● TASK DIRECTIONS: Your task is to repeat the entries exactly from their first line through the line with "Q: What does HSE06 give", and to stop there.

● Stored data entries:
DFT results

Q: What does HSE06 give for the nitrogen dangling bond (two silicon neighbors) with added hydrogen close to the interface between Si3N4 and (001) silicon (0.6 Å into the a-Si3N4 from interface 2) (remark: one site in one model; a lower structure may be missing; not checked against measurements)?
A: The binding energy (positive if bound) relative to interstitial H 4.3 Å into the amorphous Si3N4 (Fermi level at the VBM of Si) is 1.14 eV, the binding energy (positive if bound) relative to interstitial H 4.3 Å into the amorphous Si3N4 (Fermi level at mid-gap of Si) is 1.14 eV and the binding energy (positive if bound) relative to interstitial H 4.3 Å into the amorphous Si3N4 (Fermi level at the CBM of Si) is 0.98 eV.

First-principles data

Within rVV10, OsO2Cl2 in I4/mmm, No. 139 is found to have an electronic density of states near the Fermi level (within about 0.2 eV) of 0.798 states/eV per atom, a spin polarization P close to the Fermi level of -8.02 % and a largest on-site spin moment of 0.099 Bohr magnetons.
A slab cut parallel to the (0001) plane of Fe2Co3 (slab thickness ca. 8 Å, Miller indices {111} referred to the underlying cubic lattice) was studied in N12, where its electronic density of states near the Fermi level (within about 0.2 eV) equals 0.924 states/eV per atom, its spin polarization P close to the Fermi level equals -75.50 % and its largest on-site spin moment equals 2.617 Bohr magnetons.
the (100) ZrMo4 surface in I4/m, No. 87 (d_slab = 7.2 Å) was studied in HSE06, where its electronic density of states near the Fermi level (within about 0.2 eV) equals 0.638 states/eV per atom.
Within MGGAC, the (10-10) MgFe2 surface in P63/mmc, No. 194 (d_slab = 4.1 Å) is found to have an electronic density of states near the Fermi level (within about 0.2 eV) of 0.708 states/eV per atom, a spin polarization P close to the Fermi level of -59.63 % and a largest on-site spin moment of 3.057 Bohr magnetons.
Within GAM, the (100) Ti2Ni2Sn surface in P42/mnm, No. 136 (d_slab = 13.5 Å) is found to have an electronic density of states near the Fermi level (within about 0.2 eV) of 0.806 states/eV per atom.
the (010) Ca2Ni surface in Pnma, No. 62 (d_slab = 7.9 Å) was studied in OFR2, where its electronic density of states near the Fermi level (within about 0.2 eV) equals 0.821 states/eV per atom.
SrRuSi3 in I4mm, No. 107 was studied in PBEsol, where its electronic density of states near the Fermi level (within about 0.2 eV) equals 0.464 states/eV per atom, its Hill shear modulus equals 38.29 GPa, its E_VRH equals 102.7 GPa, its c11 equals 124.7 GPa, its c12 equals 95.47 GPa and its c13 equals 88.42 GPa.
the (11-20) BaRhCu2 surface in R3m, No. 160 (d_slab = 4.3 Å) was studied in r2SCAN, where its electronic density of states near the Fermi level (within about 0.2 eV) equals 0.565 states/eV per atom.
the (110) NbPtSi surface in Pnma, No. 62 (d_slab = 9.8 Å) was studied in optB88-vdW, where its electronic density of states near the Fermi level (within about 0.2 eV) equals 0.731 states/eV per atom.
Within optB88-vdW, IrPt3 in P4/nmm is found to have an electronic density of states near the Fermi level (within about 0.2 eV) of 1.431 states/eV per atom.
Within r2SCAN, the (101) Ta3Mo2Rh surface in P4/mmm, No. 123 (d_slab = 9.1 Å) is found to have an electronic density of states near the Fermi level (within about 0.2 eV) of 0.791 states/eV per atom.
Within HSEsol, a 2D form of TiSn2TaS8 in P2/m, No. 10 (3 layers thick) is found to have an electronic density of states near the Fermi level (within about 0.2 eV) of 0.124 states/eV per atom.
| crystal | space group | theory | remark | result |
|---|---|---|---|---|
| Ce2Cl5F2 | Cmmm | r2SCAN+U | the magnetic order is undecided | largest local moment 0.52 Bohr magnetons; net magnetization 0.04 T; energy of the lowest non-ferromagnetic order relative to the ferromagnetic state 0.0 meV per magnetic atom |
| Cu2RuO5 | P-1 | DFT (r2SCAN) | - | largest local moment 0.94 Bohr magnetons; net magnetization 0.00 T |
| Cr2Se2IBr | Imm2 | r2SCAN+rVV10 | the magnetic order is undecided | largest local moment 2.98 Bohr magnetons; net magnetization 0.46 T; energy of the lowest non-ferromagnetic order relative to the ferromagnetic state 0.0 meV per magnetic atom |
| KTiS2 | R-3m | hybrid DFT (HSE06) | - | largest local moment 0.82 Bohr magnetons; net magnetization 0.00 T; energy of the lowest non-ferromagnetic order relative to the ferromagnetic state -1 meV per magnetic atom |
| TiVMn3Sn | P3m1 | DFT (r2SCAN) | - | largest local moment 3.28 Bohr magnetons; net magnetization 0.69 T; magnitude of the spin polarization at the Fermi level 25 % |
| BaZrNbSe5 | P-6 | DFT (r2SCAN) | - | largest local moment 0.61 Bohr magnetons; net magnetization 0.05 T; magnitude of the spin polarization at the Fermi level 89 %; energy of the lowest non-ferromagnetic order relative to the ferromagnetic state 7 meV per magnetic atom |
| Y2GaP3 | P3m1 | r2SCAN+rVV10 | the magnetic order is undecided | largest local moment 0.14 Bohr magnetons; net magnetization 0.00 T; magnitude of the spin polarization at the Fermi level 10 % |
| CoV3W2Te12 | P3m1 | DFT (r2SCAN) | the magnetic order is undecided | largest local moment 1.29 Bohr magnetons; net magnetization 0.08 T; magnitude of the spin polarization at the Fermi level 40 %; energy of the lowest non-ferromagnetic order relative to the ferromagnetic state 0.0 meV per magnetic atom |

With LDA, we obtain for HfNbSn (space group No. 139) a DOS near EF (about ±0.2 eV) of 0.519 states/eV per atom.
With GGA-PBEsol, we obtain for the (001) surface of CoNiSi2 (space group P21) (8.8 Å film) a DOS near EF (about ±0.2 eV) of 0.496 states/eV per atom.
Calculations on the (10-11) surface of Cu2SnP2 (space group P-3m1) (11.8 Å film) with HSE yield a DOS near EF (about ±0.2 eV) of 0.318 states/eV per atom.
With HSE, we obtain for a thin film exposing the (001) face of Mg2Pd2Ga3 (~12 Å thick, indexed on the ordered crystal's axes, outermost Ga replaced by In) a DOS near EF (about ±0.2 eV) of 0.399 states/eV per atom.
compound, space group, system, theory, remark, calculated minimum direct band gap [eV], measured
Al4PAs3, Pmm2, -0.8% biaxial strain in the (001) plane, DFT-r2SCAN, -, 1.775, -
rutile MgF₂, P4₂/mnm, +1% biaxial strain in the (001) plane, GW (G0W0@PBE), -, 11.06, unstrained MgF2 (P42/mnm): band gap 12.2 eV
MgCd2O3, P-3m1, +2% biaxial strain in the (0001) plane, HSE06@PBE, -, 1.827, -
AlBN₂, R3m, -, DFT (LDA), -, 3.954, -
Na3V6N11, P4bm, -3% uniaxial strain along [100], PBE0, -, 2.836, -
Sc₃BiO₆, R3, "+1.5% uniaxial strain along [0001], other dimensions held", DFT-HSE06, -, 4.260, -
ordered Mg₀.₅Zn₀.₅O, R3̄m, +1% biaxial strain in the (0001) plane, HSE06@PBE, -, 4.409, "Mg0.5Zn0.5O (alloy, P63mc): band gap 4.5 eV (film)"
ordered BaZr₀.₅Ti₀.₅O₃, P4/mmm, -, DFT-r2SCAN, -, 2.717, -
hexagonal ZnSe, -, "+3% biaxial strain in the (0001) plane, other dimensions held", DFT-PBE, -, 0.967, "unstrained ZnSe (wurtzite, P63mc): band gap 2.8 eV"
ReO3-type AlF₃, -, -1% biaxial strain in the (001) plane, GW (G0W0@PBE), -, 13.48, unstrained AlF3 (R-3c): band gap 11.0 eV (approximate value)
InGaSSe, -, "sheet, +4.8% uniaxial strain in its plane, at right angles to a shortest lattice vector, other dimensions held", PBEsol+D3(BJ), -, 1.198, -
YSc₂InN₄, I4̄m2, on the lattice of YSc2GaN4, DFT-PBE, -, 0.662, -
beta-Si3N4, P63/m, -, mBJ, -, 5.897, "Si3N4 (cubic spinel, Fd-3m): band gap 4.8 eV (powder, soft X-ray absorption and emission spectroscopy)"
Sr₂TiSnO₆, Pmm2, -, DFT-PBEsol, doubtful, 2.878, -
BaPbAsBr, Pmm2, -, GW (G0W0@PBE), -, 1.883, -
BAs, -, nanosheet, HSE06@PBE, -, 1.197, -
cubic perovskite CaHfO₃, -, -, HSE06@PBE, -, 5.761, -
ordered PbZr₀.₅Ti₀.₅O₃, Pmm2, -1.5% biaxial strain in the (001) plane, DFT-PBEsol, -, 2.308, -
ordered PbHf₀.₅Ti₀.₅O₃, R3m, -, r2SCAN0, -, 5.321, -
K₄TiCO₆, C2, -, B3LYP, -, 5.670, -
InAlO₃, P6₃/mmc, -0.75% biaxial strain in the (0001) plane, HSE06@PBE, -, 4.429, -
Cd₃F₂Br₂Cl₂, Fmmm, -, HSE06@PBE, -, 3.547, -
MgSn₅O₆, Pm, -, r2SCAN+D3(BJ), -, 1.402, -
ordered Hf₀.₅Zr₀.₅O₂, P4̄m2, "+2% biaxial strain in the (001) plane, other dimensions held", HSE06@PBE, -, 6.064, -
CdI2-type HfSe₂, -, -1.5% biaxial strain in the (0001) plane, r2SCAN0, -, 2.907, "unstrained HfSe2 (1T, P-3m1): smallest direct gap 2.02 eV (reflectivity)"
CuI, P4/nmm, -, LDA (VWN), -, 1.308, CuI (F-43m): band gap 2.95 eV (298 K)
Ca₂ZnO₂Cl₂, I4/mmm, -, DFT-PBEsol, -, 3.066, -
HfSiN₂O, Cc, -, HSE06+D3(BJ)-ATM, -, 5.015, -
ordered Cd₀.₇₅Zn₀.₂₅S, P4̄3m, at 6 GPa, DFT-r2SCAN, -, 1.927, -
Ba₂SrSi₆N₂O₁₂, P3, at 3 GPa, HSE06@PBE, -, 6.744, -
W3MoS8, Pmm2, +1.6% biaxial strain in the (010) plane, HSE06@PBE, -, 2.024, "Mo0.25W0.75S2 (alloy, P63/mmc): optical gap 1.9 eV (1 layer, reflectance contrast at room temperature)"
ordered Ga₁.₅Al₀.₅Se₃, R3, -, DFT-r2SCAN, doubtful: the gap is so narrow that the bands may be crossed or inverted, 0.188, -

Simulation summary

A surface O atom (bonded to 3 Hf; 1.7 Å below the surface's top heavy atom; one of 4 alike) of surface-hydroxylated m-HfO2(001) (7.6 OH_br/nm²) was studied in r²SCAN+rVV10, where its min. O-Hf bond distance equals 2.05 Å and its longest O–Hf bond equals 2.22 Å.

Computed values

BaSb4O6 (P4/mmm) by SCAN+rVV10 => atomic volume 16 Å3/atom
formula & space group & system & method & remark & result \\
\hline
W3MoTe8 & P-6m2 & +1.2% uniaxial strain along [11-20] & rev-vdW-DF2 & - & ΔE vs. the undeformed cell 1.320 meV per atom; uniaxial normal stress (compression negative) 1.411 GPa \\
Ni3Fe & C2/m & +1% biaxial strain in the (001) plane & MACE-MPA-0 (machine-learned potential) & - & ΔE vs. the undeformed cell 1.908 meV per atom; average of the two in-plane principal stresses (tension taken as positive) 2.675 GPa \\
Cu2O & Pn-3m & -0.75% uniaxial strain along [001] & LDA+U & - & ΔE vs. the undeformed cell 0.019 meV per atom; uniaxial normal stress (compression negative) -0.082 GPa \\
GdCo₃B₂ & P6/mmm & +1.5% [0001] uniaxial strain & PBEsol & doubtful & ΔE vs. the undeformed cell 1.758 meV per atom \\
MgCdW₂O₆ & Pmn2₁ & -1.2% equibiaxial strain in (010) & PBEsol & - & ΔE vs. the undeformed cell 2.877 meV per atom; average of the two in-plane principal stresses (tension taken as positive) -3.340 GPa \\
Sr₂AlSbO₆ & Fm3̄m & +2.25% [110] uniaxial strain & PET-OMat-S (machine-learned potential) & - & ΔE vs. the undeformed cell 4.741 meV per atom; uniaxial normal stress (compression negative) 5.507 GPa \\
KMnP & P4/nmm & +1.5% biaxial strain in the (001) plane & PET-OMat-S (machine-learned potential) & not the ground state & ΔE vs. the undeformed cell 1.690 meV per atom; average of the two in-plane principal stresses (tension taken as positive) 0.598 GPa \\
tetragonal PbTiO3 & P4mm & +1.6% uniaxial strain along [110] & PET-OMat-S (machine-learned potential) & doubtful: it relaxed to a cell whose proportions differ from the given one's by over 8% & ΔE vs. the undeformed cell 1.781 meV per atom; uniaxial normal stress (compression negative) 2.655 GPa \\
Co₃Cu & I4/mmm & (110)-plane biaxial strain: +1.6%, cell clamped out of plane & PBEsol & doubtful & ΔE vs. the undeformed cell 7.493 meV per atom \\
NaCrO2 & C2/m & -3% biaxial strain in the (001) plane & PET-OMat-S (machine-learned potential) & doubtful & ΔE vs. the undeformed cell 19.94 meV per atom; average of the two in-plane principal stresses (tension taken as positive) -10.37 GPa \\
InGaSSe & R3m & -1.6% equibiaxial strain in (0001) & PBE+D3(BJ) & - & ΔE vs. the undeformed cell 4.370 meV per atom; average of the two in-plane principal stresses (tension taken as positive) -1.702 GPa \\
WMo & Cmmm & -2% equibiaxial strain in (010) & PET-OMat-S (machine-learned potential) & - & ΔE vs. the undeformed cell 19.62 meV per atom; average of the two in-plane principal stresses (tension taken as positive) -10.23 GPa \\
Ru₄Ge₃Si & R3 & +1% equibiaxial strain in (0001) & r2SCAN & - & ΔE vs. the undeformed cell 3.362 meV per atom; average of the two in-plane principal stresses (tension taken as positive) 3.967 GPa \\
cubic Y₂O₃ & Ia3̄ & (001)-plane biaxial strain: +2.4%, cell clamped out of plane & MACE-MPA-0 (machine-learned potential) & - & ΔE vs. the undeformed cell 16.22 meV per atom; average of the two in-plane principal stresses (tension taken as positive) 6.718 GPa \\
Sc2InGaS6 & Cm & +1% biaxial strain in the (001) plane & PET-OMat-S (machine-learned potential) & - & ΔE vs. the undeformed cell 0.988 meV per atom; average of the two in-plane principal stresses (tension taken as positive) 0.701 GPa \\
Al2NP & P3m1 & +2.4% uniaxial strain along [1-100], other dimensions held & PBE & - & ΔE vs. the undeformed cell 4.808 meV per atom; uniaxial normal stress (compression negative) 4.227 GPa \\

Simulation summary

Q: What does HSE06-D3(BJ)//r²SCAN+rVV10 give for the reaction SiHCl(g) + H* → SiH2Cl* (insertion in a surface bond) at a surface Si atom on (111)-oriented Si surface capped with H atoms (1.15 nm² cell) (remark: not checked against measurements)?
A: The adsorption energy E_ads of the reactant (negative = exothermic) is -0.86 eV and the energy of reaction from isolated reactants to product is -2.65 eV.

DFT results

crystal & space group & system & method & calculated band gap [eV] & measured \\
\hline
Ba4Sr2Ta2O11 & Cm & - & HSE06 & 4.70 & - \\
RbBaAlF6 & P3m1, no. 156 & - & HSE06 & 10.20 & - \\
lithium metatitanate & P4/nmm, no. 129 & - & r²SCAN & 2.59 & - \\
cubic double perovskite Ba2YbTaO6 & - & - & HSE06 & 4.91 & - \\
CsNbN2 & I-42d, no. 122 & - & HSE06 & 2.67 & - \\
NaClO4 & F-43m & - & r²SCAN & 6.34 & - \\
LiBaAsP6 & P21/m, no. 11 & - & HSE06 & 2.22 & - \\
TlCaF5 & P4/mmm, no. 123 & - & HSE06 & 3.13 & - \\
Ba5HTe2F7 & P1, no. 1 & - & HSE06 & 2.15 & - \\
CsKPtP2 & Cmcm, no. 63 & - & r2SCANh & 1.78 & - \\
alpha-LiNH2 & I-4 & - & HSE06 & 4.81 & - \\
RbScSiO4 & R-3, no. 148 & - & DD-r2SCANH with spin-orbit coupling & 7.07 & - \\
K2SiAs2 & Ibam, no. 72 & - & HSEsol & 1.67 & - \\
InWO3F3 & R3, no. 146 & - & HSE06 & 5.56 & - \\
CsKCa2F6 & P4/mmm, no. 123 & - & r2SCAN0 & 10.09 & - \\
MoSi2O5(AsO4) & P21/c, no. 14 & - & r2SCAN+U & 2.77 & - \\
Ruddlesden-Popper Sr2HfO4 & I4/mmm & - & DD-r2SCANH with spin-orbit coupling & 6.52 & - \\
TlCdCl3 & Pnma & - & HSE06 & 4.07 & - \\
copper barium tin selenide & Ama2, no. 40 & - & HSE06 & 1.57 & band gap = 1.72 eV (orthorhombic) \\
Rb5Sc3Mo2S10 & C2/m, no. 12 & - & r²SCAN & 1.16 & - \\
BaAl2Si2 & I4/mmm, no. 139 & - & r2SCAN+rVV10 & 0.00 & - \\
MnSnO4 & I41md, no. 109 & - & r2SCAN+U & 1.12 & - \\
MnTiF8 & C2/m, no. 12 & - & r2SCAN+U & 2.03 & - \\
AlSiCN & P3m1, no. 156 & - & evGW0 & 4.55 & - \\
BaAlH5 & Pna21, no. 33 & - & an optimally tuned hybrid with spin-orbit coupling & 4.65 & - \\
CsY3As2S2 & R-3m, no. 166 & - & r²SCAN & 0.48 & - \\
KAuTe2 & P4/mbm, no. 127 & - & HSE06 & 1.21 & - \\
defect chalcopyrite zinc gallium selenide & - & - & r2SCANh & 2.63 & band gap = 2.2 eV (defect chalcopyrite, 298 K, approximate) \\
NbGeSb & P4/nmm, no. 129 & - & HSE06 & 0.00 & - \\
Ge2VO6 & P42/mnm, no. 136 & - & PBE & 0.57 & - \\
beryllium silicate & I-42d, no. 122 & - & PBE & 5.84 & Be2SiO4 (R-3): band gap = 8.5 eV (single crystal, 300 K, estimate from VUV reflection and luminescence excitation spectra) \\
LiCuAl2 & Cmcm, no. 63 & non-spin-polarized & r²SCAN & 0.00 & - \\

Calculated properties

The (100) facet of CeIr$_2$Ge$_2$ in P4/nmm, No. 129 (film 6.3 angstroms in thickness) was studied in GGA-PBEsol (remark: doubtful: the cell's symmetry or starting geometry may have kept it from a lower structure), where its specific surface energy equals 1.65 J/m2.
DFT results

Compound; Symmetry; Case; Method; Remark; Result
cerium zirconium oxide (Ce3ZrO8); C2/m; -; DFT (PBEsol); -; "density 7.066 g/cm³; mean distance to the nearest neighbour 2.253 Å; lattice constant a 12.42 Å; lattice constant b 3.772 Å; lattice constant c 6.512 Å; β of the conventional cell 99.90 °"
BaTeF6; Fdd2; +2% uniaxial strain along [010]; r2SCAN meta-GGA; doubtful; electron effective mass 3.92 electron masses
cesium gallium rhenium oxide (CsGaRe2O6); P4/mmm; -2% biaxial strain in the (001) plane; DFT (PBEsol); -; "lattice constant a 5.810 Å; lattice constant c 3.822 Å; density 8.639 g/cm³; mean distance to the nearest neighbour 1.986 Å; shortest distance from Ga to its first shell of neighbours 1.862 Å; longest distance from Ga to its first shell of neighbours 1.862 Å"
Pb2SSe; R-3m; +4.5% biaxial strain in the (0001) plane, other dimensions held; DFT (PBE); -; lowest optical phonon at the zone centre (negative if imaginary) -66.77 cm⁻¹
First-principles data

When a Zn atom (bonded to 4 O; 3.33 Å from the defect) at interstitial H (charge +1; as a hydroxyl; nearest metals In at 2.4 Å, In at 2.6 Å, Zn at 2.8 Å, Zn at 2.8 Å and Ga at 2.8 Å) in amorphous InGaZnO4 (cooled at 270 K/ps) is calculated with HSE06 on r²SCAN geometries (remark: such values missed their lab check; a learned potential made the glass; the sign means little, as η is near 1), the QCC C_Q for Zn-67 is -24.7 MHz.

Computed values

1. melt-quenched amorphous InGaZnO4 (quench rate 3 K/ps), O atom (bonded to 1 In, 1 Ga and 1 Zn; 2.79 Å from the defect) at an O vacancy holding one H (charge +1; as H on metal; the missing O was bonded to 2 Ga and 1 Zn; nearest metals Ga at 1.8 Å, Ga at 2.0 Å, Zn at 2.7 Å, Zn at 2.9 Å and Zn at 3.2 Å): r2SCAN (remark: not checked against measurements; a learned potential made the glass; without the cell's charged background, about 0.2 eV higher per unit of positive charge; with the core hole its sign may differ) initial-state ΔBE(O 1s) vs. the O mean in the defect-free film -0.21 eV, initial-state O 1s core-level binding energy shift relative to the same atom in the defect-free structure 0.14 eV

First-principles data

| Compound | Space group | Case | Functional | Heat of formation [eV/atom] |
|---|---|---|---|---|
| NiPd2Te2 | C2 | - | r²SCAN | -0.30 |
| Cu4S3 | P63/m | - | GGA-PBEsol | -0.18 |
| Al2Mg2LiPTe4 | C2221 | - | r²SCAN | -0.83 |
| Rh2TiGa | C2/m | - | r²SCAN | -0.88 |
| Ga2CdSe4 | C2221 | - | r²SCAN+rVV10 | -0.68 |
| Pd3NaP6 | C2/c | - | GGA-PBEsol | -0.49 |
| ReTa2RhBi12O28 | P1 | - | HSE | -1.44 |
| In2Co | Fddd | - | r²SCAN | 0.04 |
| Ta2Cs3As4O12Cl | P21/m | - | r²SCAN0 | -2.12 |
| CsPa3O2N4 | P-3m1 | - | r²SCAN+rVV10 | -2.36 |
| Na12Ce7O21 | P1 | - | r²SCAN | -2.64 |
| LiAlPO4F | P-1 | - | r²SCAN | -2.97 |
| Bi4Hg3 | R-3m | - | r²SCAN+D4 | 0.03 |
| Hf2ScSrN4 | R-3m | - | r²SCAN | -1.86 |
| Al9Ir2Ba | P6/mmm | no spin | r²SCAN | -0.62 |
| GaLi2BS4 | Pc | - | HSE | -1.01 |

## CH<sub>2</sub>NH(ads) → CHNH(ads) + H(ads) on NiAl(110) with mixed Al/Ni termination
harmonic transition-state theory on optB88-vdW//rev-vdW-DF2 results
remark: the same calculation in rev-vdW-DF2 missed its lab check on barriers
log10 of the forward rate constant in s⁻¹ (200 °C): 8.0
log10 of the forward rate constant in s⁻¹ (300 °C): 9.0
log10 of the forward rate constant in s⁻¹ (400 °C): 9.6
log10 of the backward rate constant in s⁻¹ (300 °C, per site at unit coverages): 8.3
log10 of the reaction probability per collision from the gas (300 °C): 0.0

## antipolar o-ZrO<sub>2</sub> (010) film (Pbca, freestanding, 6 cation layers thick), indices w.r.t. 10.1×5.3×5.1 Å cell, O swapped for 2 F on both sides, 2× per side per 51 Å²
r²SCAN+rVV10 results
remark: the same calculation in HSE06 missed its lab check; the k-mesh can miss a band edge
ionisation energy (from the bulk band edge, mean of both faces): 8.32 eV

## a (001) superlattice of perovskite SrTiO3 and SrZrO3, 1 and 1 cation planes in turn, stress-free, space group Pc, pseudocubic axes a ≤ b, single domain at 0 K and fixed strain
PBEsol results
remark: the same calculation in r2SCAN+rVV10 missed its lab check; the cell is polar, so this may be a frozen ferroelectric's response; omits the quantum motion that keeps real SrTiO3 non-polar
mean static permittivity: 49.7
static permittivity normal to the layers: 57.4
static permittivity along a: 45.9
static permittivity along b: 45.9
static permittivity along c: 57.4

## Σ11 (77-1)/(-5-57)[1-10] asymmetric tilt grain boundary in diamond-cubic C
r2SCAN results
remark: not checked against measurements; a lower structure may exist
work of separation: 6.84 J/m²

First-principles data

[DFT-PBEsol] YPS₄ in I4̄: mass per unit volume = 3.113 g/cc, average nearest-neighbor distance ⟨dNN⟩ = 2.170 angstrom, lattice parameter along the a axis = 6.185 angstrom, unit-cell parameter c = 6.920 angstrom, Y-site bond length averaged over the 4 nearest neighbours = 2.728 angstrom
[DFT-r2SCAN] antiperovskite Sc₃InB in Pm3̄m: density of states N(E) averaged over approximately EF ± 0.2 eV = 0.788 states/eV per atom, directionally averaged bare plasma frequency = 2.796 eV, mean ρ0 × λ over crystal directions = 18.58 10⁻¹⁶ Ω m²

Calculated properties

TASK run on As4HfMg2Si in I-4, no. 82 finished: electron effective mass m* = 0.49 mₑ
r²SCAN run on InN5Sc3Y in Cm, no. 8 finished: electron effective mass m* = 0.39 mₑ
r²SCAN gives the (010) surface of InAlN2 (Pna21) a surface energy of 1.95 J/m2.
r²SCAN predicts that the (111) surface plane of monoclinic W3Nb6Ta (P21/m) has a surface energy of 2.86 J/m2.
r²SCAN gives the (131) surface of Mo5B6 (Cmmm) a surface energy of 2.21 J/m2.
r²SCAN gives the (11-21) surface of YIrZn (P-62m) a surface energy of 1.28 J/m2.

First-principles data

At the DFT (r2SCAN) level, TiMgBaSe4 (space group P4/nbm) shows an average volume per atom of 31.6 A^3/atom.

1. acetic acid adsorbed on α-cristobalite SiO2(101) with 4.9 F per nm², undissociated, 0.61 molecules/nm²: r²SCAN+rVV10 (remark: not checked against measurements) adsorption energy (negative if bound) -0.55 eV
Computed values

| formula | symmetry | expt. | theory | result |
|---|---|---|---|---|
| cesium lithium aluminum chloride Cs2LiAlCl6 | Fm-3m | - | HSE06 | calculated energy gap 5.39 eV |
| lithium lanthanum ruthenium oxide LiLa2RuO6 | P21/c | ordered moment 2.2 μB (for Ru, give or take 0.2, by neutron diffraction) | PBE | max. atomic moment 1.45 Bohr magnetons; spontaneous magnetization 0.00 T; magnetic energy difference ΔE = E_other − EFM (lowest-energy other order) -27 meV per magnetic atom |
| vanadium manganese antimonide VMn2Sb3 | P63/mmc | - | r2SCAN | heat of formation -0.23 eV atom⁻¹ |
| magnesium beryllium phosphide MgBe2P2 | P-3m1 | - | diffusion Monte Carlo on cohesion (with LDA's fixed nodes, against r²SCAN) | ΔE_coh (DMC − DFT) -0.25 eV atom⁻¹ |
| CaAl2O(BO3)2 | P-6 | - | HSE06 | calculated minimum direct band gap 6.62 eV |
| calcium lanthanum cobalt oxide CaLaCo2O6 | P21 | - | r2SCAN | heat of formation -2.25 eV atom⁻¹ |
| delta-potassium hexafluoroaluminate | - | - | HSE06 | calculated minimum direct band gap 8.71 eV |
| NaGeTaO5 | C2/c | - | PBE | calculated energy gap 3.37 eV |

● SOLUTION TO THE EXERCISE:
DFT results

Q: What does HSE06 give for the nitrogen dangling bond (two silicon neighbors) with added hydrogen close to the interface between Si3N4 and (001) silicon (0.6 Å into the a-Si3N4 from interface 2) (remark: one site in one model; a lower structure may be missing; not checked against measurements)?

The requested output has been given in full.